Matt Reamy, a former TFA teacher and current senior recruitment director for the program, stressed the importance of personal interaction during the recruitment process.
“What we really do is focus on one-on-one cultivation,” he said. “So really finding people who are really competitive for the program or really competitive for anything and spending time with them one-on-one really explaining and investing them in our mission and what we’re up to.”
According to Reamy, TFA has 65 recruitment directors across the country. The program received 35,000 applications nationally last year and currently employs 4,100 first-year teachers. The national acceptance rate for TFA is in “the high teens,” he said.

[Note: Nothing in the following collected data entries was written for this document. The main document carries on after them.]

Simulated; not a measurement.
{"formula": "Fr2AgNbS4", "space_group": "Fddd", "property": "electric field gradients and quadrupole couplings", "method": {"name": "r²SCAN+rVV10", "program": "dft", "known_error": "In our tests on 74 crystals, 83 quadrupole couplings of various elements lay typically 10% from the measured ones, and within 25% four times in five, though small ones can be far off."}, "notes": ["The gradients are for atoms at rest. Vzz is the tensor's principal value of largest size. A coupling is the size of eQVzz/h, for the isotope's tabulated quadrupole moment Q (Stone, IAEA, INDC(NDS)-0833, 2021).", "We haven't compared a gradient at Fr with measurement, so the known error doesn't cover it.", "The values leave out spin–orbit coupling.", "The remaining notes are on the crystal's structure and ground state.", "Nearly all the compounds of Fr from which the hull is built are copies of like elements' compounds, so a missing competing phase is likelier than usual.", "r²SCAN+rVV10 puts Cu's and Ag's filled d levels too high, so such a compound's gap is typically 0.6 to 1.1 eV too narrow, and can close."], "values": {"sites": {"Fr": {"Vzz_1e21_V_per_m2": 4.35, "asymmetry": 0.53}, "Ag": {"Vzz_1e21_V_per_m2": -4.98, "asymmetry": 0.18}, "Nb": {"Vzz_1e21_V_per_m2": -1.05, "asymmetry": 0.13, "Vzz_axis": "along b", "isotope": "93Nb", "quadrupole_coupling_size_MHz": 8.09, "highest_NQR_line_MHz": 1.35}, "S": {"Vzz_1e21_V_per_m2": 4.35, "asymmetry": 0.41, "isotope": "33S", "quadrupole_coupling_size_MHz": 7.31, "highest_NQR_line_MHz": 3.75}}}, "structure": {"origin_choice": 2, "cell": {"a": 5.948, "b": 14.276, "c": 24.888}, "sites": [["Fr", "16g", 0.125, 0.125, 0.4458], ["Ag", "8a", 0.125, 0.125, 0.125], ["Nb", "8b", 0.125, 0.125, 0.625], ["S", "32h", 0.0925, 0.2804, 0.9286]], "relaxed_in": "r²SCAN+rVV10", "starting_structure": "a guess, made by putting other elements into another crystal's structure, with its cell estimated from like compounds, by learned potentials and a fit to DFT's volumes"}, "ground_state": {"method": "r²SCAN+rVV10", "program": "dft", "energy_above_hull_meV_per_atom": 0, "magnetic_order": "none"}, "notes_on_the_results": {"notes": ["By Löwdin's projections, Nb's d orbitals hold 3.96 electrons, and dxy + dx²−y² − (dxz + dyz)/2 − dz² is −0.02, with z along the axis of Vzz. These counts move charge from anions to cations, so they compare only between sites with like neighbours, and to about 0.03 electron. A positive imbalance makes Vzz more positive, but uneven p orbitals, which aren't counted, often outweigh it."]}, "run_times": {"this_property": ["r²SCAN+rVV10 single point with electric field gradients (16 atoms, 80 k-points): 22 s on 16 vCPUs (Intel Xeon).", "r²SCAN+rVV10 single point (16 atoms, 80 k-points): 27 s on 16 vCPUs (Intel Xeon).", "Together these used 13 vCPU-minutes."]}}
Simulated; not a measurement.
{"formula": "Y6Rh2Al", "space_group": "Immm", "property": "a calculation that gave no result", "of": {"calculation": "a search for hops in a learned potential", "settings": {"ion": "Y", "by": "vacancy"}}, "method": {"name": "a search for hops in a learned potential, for the crystal as relaxed in r²SCAN", "program": "UPET 0.3.1, and the DFT code"}, "structure": {"cell": {"a": 9.38, "b": 9.607, "c": 10.268}, "sites": [["Y", "8l", 0, 0.304, 0.2379], ["Y", "8m", 0.1913, 0, 0.1713], ["Y", "8n", 0.2844, 0.3206, 0], ["Rh", "4g", 0, 0.1723, 0], ["Rh", "4i", 0, 0, 0.3699], ["Al", "2b", 0, 0.5, 0.5], ["Al", "2d", 0.5, 0, 0.5]], "relaxed_in": "r²SCAN", "starting_structure": "a calculated one from the Alexandria database"}, "ground_state": {"method": "r²SCAN", "program": "dft", "energy_above_hull_meV_per_atom": 5, "magnetic_order": "none"}, "notes_on_the_results": {"notes": ["No barrier is given for Y by vacancies, since the lowest path that was found between Y's own sites needs a hop of 3.58 Å, while Al's lie 3.08 Å from them, so that a cycle of jumps through those, which isn't tried, may be lower. So DFT had no sound path to calculate. The search ran in the learned potential PET-MAD, in a supercell of 72 atoms that repeats every 13.4 Å, with the crystal's lattice held. The vacancy and its saddles were then relaxed again in a cell of 288 atoms (19.2 Å), whose energies are given. The vacancy is lowest at Y1. It is 0.32 eV higher at Y2 and 0.46 eV higher at Y3. Energies are counted from the vacancy's lowest form. The vacancy's lowest hops are one from Y1 to Y2, of 3.58 Å, with its saddle at 0.68 eV; one from Y2 to Y2, of 3.52 Å along c, at 0.68 eV; one from Y3 to Y3, of 3.45 Å along b, at 0.83 eV; one from Y1 to Y2, of 3.50 Å, at 0.89 eV; one from Y1 to Y3, of 3.57 Å, at 0.92 eV. Of 16 candidate hops, 6 were followed to a saddle. As the potential relaxes them, without DFT, the hops that it followed to a saddle cross the crystal in all three directions at 0.89 eV, which fails a check and may be far off. That figure doesn't count as a value. Every barrier, place, length and energy here, but the perfect crystal's, comes from structures that the learned potential relaxed and DFT didn't. Within one search, any second potential only recalculates the energies, with no atom moved, and its figures aren't given here."]}, "run_times": {"this_calculation": ["The learned potential PET-MAD, relaxations and nudged elastic bands for a vacancy's hops, then single points of the smaller cell in PET-OMat (71 atoms, at least 6 paths, minima and saddles relaxed again with 287 atoms): 3.5 min on 16 vCPUs (Intel Xeon)."]}}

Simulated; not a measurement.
{"formula": "NiCr2Se4", "space_group": "C2/m", "property": "band gap and magnetic moments under pressure", "method": {"name": "r²SCAN, from cells of slightly less and more volume with the shape and atoms relaxed, at 0 K", "program": "dft", "known_error": "In our tests of r²SCAN on nine mostly stiff crystals without moments, the gap's dE/d ln V was on average 1.0 eV from the measured one and its dE/dP 7 meV per GPa, though a soft crystal's error per GPa can be many times that, and those tests say nothing of a magnet's slopes."}, "notes": ["The remaining notes are on the crystal's structure and ground state.", "r²SCAN's large moments can open a gap in a chalcogenide or pnictide of Fe, Co or Ni that is really a metal, as FeSe is, though a real gap may also be over twice as wide.", "r²SCAN can choose the wrong magnetic order, or give one to a crystal that really has none."], "values": {"gap_slope_with_pressure_meV_per_GPa": -31.9, "gap_slope_with_log_volume_eV": 2.19, "least_direct_gap_slope_with_log_volume_eV": 1.75, "log_moment_slope_with_log_volume": 0.46, "hydrostatic_bulk_modulus_GPa": 68.6}, "structure": {"cell": {"a": 13.06, "b": 3.639, "c": 6.237, "beta": 117.44}, "sites": [["Ni", "2a", 0, 0, 0], ["Cr", "4i", 0.2597, 0, 0.2793], ["Se", "4i", 0.1196, 0, 0.4489], ["Se", "4i", 0.3672, 0, 0.0248]], "relaxed_in": "r²SCAN", "starting_structure": "a calculated one from the Materials Project"}, "ground_state": {"method": "r²SCAN", "program": "dft", "energy_above_hull_meV_per_atom": 4, "band_gap_eV": 0.25, "magnetic_order": "antiferromagnetic"}, "notes_on_the_results": {"notes": ["With 1% less and more volume (steps of 0.01 in ln V), and the shape and atoms relaxed, in the same magnetic order, the pressure changes by +0.70 and −0.68 GPa, which is a bulk modulus of 68.6 GPa. Each 1% of volume changes a by 0.42%, b by 0.28% and c by 0.35%, and the angles too.", "The r²SCAN gap changes by −22 meV when squeezed and by +21 meV when stretched, so dE/d ln V is 2.19 eV and dE/dP is −31.9 meV per GPa.", "The least direct gap changes by −18 meV when squeezed and by +17 meV when stretched, so its dE/d ln V is 1.75 eV and its dE/dP is −25.5 meV per GPa.", "The integral of the spin density's size, which is 1.18 μB per atom, changes by −0.47% when squeezed and by +0.46% when stretched, so d ln m/d ln V is 0.46."]}, "run_times": {"this_property": ["r²SCAN relaxation in a fixed cell, 7 runs (14 atoms, 180 k-points, spin-polarised): from 21 s (1 step) to 44 s (4 steps) on 16 vCPUs (AMD EPYC), summing to 3.9 min.", "r²SCAN single point with band energies, 3 runs (14 atoms, 180 k-points, bands at 157 k-points, spin-polarised): 39 to 48 s each on 16 vCPUs (AMD EPYC), summing to 2.2 min.", "Together these used 98 vCPU-minutes."]}}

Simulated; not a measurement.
{"formula": "YbTaO4", "space_group": "C2/c", "property": "Bader charges", "method": {"name": "r²SCAN, with Bader's analysis of the density", "program": "our DFT code", "known_error": "In our tests on over 100 crystals, our DFT code's and VASP's mean charges of an element differed by 0.01 e in the median, and by about 0.3 e at most, in perchlorates, where our DFT code's match a calculation with all the electrons."}, "notes": ["Sites are numbered by element in the order of the structure's list, and are given only where an element's atoms differ by 0.05 e or more.", "A Bader charge is not an oxidation state: in a salt it's usually smaller, and in an alloy it also counts how the atoms share the space.", "Our own script averages the atoms' charges, and gives any maximum of the density on a bond between two like atoms of a non-metal or metalloid to those atoms.", "The values leave out spin–orbit coupling.", "The remaining notes are on the crystal's structure and ground state.", "r²SCAN binds trivalent Yb too weakly, by about 0.6 eV for each Yb atom beyond its usual error, and divalent YbCl₂ by 0.4, in our tests against measurement. It also puts Yb's filled 4f levels too high, which narrows the gap of a compound of divalent Yb or closes it.", "Beside the open 4f shell of trivalent Ce, Eu or Yb, the gap in r²SCAN usually opens at the 4f levels, and was 4 to 8 times too narrow in our tests on five oxides.", "With spin–orbit coupling a gap in r²SCAN is usually too narrow, so it needn't be nearer the real one than the gap without.", "r²SCAN can choose the wrong magnetic order, or give one to a crystal that really has none."], "caution": "The crystal's structure or ground state is in some doubt; see the notes after the results.", "structure": {"cell": {"a": 6.937, "b": 10.814, "c": 5.037, "beta": 131.05}, "sites": [["Yb", "4e", 0, 0.1308, 0.25], ["Ta", "4e", 0, 0.6038, 0.25], ["O", "8f", 0.1614, 0.2876, 0.6629], ["O", "8f", 0.2448, 0.4693, 0.2149]], "relaxed_in": "r²SCAN", "starting_structure": "a calculated one from the Materials Project"}, "values": {"mean_charges_e": {"Yb": 2.23, "Ta": 2.96, "O": -1.3}, "charges_of_unlike_sites_e": {"O1": -1.27, "O2": -1.33}, "mean_basin_volumes_Å3": {"Yb": 11.6, "Ta": 9.5, "O": 12.5}}, "ground_state": {"method": "r²SCAN", "program": "our DFT code", "energy_above_hull_meV_per_atom": 0, "magnetic_order": "ferromagnetic", "kind_of_order_is_decided_in_this_method": false}, "notes_on_the_results": {"notes": ["The remaining notes are on the crystal's structure and ground state.", "The magnetic order is undecided, since the lowest states are too close to rank with confidence.", "The gap depends on the order: in r²SCAN and on the same k-points, another state, with opposed spins and no net moment, has a gap that is 0.12 eV wider."]}, "run_times": {"this_property": ["Our DFT code, r²SCAN single point with Bader charges (12 atoms, 288 k-points, spin-polarised): 49 s on 16 vCPUs (AMD EPYC)."]}}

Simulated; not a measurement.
{"formula": "In8Bi", "space_group": "I4/mmm", "property": "optical response and colour of a metal", "method": {"name": "r²SCAN", "program": "dft", "known_error": "In our tests on 21 metals, its reflectance near 633 nm missed the measured one by 4 percentage points in the median, but by 19 to 28 in copper, TiN and AuAl₂, and in an earlier test by 38 in VN."}, "notes": ["The spectrum is that of independent particles, without local fields or spin–orbit coupling. The free electrons' damping isn't calculated, but taken as 0.1 eV. The transitions between bands are smeared by 0.1 eV, and their lifetimes, which would smooth peaks and dips, are left out.", "A reflectance is a flat surface's at normal incidence, and the colour is that of its mirror reflection in daylight. They and ε are means over polarisations. The film is free-standing and has that mean ε, and the sunlight is AM1.5G. The sphere is far smaller than the wavelength, and a value for a range is a mean over photon energy.", "The lowest plasmon is taken as the first energy at which ε₁ rises through zero with an ε₂ under 2, or under 5 if that zero is sharp. The strongest peak of energy loss can lie far higher. Over 8 eV ε₁ often grazes zero, so the plasmon can be many eV wide, and another zero could have counted. Its energy hasn't been tested against measurement."], "structure": {"cell": {"a": 12.1, "c": 3.366}, "sites": [["In", "8h", 0.3317, 0.3317, 0], ["In", "8i", 0.3337, 0, 0], ["Bi", "2a", 0, 0, 0]], "relaxed_in": "r²SCAN", "starting_structure": "a calculated one from the Alexandria database"}, "values": {"unscreened_plasma_energy_of_free_electrons_eV": 7.39, "least_unscreened_plasma_energy_over_polarisations_eV": 7.15, "polarisation_of_plasmon_and_onset": "none, as they are those of the mean ε", "lowest_plasmon_eV": 11.11, "interband_onset_eV": null, "reflectance_percent": {"450 nm": 88, "550 nm": 87, "633 nm": 87, "650 nm": 87}, "permittivity_at_633_nm": {"ε1": -37, "ε2": 18}, "interband_ε2": {"0.5 eV": 260, "0.75 eV": 127, "1 eV": 61, "1.25 eV": 39, "1.5 eV": 27, "2 eV": 17, "3 eV": 5.3, "5 eV": 1.4}, "plasmonic_quality_−ε1/ε2_at_633_nm": 2.0, "colour_CIELAB": {"L*": 95, "a*": 0, "b*": 0, "C*": 0}, "sunlight_absorbed_by_an_opaque_piece_percent": 11, "daylight_through_a_10_nm_film_percent": 14, "width_of_hyperbolic_range_eV": 0.0, "absorption_of_a_small_sphere_in_water_um2_per_um3": {"400 to 700 nm": 4.6, "700 to 1350 nm": 1.1}, "mean_interband_ε2_from_800_to_2500_nm": 86}, "ground_state": {"method": "r²SCAN", "program": "dft", "energy_above_hull_meV_per_atom": 58, "magnetic_order": "none"}, "notes_on_the_results": {"notes": ["The free electrons' plasma energy is 7.39 eV (7.1 across c and 7.8 along c). With the transitions between bands, the lowest plasmon lies at 11.11 eV, where the mean ε₁ rises through zero and ε₂, with the free electrons' part, is 0.19.", "The mean ε₂ of the transitions between bands is already over 1 at 0.3 eV, the lowest energy that is looked at, so no onset is given. A clear window, in which it stays under 1 just above the plasmon, is looked for only where the plasmon lies under 5 eV.", "At 633 nm, depending on the polarisation, it reflects 83% across c and 93% along c, a contrast of 9 points by the unrounded values.", "The absorption of a small sphere of it in water has no strong, clear peak between 0.5 and 5 eV, but rises to 109 μm² per μm³ by 5 eV. The sphere's plasmon needs ε₁ near −3.5 and a small ε₂.", "The remaining notes are on the crystal's structure and ground state.", "Another structure of this formula, one from Alexandria in space group I4/mmm too but with its atoms arranged differently, lies 14 meV per atom below the crystal."]}, "run_times": {"this_property": ["r²SCAN single point with independent-particle optics (9 atoms, 375 k-points, 130 bands, k·p interpolation between the k-points): 74 s on 4 vCPUs (AMD EPYC)."]}}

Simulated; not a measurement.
{"formula": "RbNa2Cu3P2", "space_group": "R-3m", "property": "refractive index and optical absorption", "method": {"name": "r²SCAN by independent particles, moved to HSE06's gap, without excitons, local fields, phonons or spin–orbit coupling", "program": "dft", "known_error": "In our tests on 54 crystals with direct gaps over 1.2 eV, it missed the refractive index measured below the gap by 3% on average, while Abbe numbers were about a quarter too high, and absorption near the edge was often only half the measured."}, "notes": ["The onsets share the error of HSE06's gap. In our tests on 80 compounds of Cu or Ag, HSE06 missed the measured gap by 0.35 eV on average, and was usually too narrow.", "Coordinates of k are in the reciprocal axes of the conventional cell."], "structure": {"cell": {"a": 5.316, "c": 19.89}, "sites": [["Rb", "3a", 0, 0, 0], ["Na", "6c", 0, 0, 0.4127], ["Cu", "9d", 0.5, 0, 0.5], ["P", "6c", 0, 0, 0.2488]], "relaxed_in": "r²SCAN", "starting_structure": "a calculated one from the Open Quantum Materials Database"}, "values": {"refractive_index_at_long_wavelengths": 2.95, "electronic_permittivity": 8.68, "refractive_index_at_589_nm": 3.97, "refractive_index_at_589_nm_by_polarisation": {"across c": 4.39, "along c": 2.99}, "birefringence_at_long_wavelengths": 0.443, "birefringence_at_589_nm": 1.392, "abbe_number": null, "onset_of_direct_absorption_at_1_per_μm_eV": 1.33, "onset_above_band_gap_eV": 0.01, "onset_of_direct_absorption_at_10_per_μm_eV": 1.99, "direct_absorption_at_589_nm_per_μm": 14, "efficiency_of_an_ideal_solar_cell_0.5_μm_thick_by_direct_absorption_percent": 32.8}, "ground_state": {"method": "r²SCAN", "program": "dft", "energy_above_hull_meV_per_atom": 0, "magnetic_order": "none"}, "notes_on_the_results": {"notes": ["Every transition is moved up by 0.62 eV, which makes the least direct gap 1.31 eV, as in HSE06. That is also its band gap.", "The transition across r²SCAN's least direct gap, at the zone-boundary point k = (0, 0, 1.5), is allowed: its Kane energy 2|p|²/m is 2.68 eV, as a mean over polarisations (4.0 across c and 0.00 along c). That is summed over the 2 transitions within about 0.03 eV of the lowest.", "Some polarisation reaches 1 per μm at 1.32 eV, and at 2.16 eV all of them do, a spread of 0.84 eV. By axis, it is first reached at 1.32 eV across c and 2.16 eV along c.", "Up to 8 eV, the mean ε₂, smoothed by 0.1 eV, has peaks of 10 at 2.7 eV, 8.9 at 3.4 eV and 9.5 at 4.6 eV.", "Light of 589 nm lies above the direct gap, so the index there is the real part of a complex one, which we haven't tested and which can change fast with the wavelength. The mean index doesn't rise from 656 nm to 486, where it is 3.59 and 3.27, so it has no Abbe number.", "Sunlight (AM1.5G) offers 35.5 mA/cm² above the band gap of 1.31 eV, of which a film 500 nm thick on a mirror, with no reflection at its front, absorbs 34.9. With only the radiative loss of a perfect absorber with that gap, a film's efficiency would be 32.8%.", "The remaining notes are on the crystal's structure and ground state.", "At its size, the gap in r²SCAN is typically 20 to 40% too narrow, by our tests, and can be under half the real one."]}, "run_times": {"this_property": ["HSE06 single point with band energies (8 atoms, 108 k-points, bands at 1 k-point): 15 s on 16 vCPUs (Intel Xeon).", "r²SCAN single point with independent-particle optics (8 atoms, 196 k-points, 79 bands, k·p interpolation between the k-points): 58 s on 4 vCPUs (Intel Xeon).", "r²SCAN single point with independent-particle optics (8 atoms, 196 k-points, 1 k-point for the optics, 12 empty bands): 19 s on 4 vCPUs (Intel Xeon).", "Together these used 9.1 vCPU-minutes."]}}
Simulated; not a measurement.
{"formula": "RhP", "space_group": "Pnma", "property": "relaxed structure and formation energy", "method": {"name": "r²SCAN", "program": "dft", "known_error": "On compounds other than oxides and halides in our tests, it missed measured formation enthalpies by 0.06 eV per atom and volumes by 1.6% on average. Its competing phases and elements may have used any of our builds. Put on one zero, their energies agreed within 0.13 meV per atom in nine of ten, but about one magnetic run in fifty ended in another state."}, "notes": ["A learned potential took the relaxation's first steps, and DFT finished it. No distortion of lower symmetry was looked for, except any that an order of spins or orbitals brings, so the crystal may be unstable against one.", "The hull is built from a list of measured and predicted phases of these elements, in the same method. Most of those were relaxed by a learned potential and then loosely by DFT, which in a few left the potential's cell as it was.", "In our tests the cohesive energies of 22 transition metals missed by 0.4 eV per atom on average, and a compound carries its elements' errors in proportion.", "The states at the Fermi level are averaged over about 0.1 eV.", "The formation energy is relative to fcc Rh and black P (measured enthalpies usually start from red P or else from white P, which lies higher).", "Our list of phases has no other structure of this formula, so none was compared."], "structure": {"cell": {"a": 5.493, "b": 3.467, "c": 5.851}, "sites": [["Rh", "4c", 0.0074, 0.25, 0.1981], ["P", "4c", 0.306, 0.25, 0.9167]], "relaxed_in": "r²SCAN", "before_relaxation": {"source": "a calculated one from the Open Quantum Materials Database", "space_group": "Pnma", "cell": {"a": 5.526, "b": 3.482, "c": 5.9}, "sites": [["Rh", "4c", 0.0024, 0.25, 0.1978], ["P", "4c", 0.307, 0.25, 0.9171]]}}, "values": {"formation_energy_eV_per_atom": -0.688, "energy_above_hull_meV_per_atom": 104, "cohesive_energy_eV_per_atom": 5.1, "band_gap_eV": 0.0, "states_at_fermi_level_per_eV_per_atom": 0.41, "unenhanced_sommerfeld_coefficient_mJ_per_K2_per_mol_of_atoms": 0.96, "density_g_per_cm3": 7.98, "volume_Å3_per_atom": 13.93, "magnetic_order": "none", "dimensions_of_bonding": 3, "is_polar": false, "nearest_neighbours_Å": {"Rh–P": 2.32}, "neighbours": {"Rh": "6 P at 2.32 to 2.53 Å and 4 Rh (2 at 2.81 and 2 at 2.90 Å) [RhP₆ octahedron, angles 73 to 107°]", "P": "6 Rh at 2.32 to 2.53 Å"}, "lowest_mixture_of_other_formulas": [{"formula": "RhP2", "space_group": "P2_1/c", "share_of_atoms": 0.5, "formation_energy_eV_per_atom": -0.741, "structure_is_from": "the Materials Project"}, {"formula": "Rh2P", "space_group": "Fm-3m", "share_of_atoms": 0.5, "formation_energy_eV_per_atom": -0.844, "structure_is_from": "the Materials Project"}], "energy_above_that_mixture_meV_per_atom": 104}, "measured": ["Measured on RhP (phase not stated): band gap 0 eV (a metal, no gap)."], "notes_on_the_results": {"notes": ["Through its 6 P, Rh shares faces with 2 Rh, edges with 6 Rh, and corners with 12 Rh (Rh–P–Rh 123 to 133°).", "The relaxed crystal is itself among the listed phases, one built by analogy.", "No lower state came from starting with parallel spins."]}, "run_times": {"relaxation_and_ground_state": ["The learned potential PET-MAD, first guess at the structure, which DFT may not use (8 atoms): 20 s on 4 vCPUs (AMD EPYC).", "r²SCAN single point, 5 runs (8 atoms): from 6 s (300 k-points, light settings) to 16 s (770 k-points) on 4 vCPUs, summing to 57 s.", "r²SCAN relaxation, 2 runs (8 atoms): 7 s (350 k-points, 6 steps) and 9 s (770 k-points, 4 steps) on 16 vCPUs.", "r²SCAN single point with band energies (8 atoms, 400 k-points, bands at 312 k-points): 14 s on 16 vCPUs (Intel Xeon).", "Together these used 13 vCPU-minutes."]}}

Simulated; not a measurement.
{"series": "Core-level shifts of the host's atoms around a guest on a site of Ti next to an interstitial H in anatase TiO₂", "what_changes": "the guest and the charge, and with them at times the shape or the kind of site", "about": "These values are gathered from the members' own records, and the series may have further members that aren't given here. A pair of members is compared in the methods that have both. The methods disagree on it if two put it in opposite orders, each by more than any stated margin, and it's otherwise too close to tell if one is within that margin. Signs are counted likewise. A percentage is null where the mean size is within the margin. Agreement between methods doesn't show that they're right.", "quantities": [{"quantity": "the O 1s shift of any O that is bonded to H, or else of the defect's own O, or else of the one whose bonds it changes most, or if our count of bonds finds none, of the one within 5.5 Å that has the largest initial-state shift, against its own site in the perfect crystal (or, if it's on none, the mean of the sites), in eV", "methods_and_checks": ["Each is a ΔSCF shift in VASP, with a whole core hole, on r²SCAN's structure in a cell of 162 sites, and is positive for a higher binding energy. A small v is a vacancy. This method missed its lab check: r²SCAN's shifts of hosts' atoms were a mean 56% off those measured for the same bonds at surfaces, at interfaces and in films, mostly too large at charged defects and too small at neutral ones, and its shifts of guests were 89% off. That of Si–H in silicon had the wrong sign, and no metal's line was checked."], "members": [{"member": "Al_Ti–H_i(0)", "note": "The O is on or near a site of its own, 1.0 Å from the nearest part of the defect, and has 1 H at 0.98 Å, 1 Al at 1.96 Å and 2 Ti at 2.10 to 2.22 Å.", "r²SCAN": 1.79, "HSE06": 1.79, "PBEsol": 1.66}, {"member": "Mg_Ti–H_i(-1)", "note": "The O is on or near a site of its own, 1.0 Å from the nearest part of the defect, and has 1 H at 0.98 Å, 2 Ti at 2.07 to 2.08 Å and 1 Mg at 2.13 Å.", "r²SCAN": 1.47, "HSE06": 1.46, "PBEsol": 1.33}, {"member": "Y_Ti–H_i(0)", "note": "The O is on or near a site of its own, 1.0 Å from the nearest part of the defect, and has 1 H at 0.97 Å, 2 Ti at 2.15 to 2.16 Å and 1 Y at 2.29 Å.", "r²SCAN": 1.47, "HSE06": 1.48, "PBEsol": 1.34}], "agreement": {"margin": 0.1, "all methods": {"on_each_member's_sign": {"agree": 3, "disagree": 0}, "on_each_pair's_order": {"agree": 2, "disagree": 0, "too_close_to_tell": 1}}, "HSE06 against r²SCAN": {"on_each_member's_sign": {"agree": 3, "disagree": 0}, "on_each_pair's_order": {"agree": 2, "disagree": 0, "too_close_to_tell": 1}, "mean_difference": 0.0, "mean_absolute_difference_as_percent_of_the_mean_size": 0.4, "mean_absolute_difference_in_changes_between_members_as_percent_of_their_mean_size": 6.3}, "PBEsol against r²SCAN": {"on_each_member's_sign": {"agree": 3, "disagree": 0}, "on_each_pair's_order": {"agree": 2, "disagree": 0, "too_close_to_tell": 1}, "mean_difference": -0.133, "mean_absolute_difference_as_percent_of_the_mean_size": 8.5, "mean_absolute_difference_in_changes_between_members_as_percent_of_their_mean_size": 3.1}}}]}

“It’s a lot of work,” Reamy said. “We spend a substantial amount of our time in one-on-one meetings talking with people.”
He explained that as a recruitment director at Penn two years ago, he met with “a couple hundred seniors” over the course of the year.
One of the main discussion topics of the day and over the past few months, according to Cloninger, has been “the workforce future for the nonprofit sector.”
“Over half of the CEOs in the country, not just in Leadership 18, but across the non-profit sector will be retiring in the next five years. Seventy percent of the number-two top-management people in the nonprofit sector are retiring out,” she said. “So people entering the sector ... have a lot of opportunity to track up very fast.”
Cloninger stressed that she and her fellow CEOs came to Penn to discuss how to “connect this leadership pipeline to the national” nonprofit sector. She emphasized the importance of the round-table discussions that took place earlier in the day as a way to design a better approach to on-campus recruiting.
And Shern not only echoed Cloninger’s comments, but also reminded those present that nonprofit work is both demanding and rewarding.
“Working in the nonprofit sector is darn hard work,” he said. “The kinds of skills you will develop there are very similar to the kinds of skills you will develop working for a private, for-profit type of environment.”
Both Shern and Cloninger left the audience with a specific message.
“We’d like to see people moving probably in both directions ultimately,” Shern said, “but the attitude that you will somehow get all of your wisdom working in the private sector and then sort of bring that philanthropically to the public sector we think is not the right way to think about this issue.”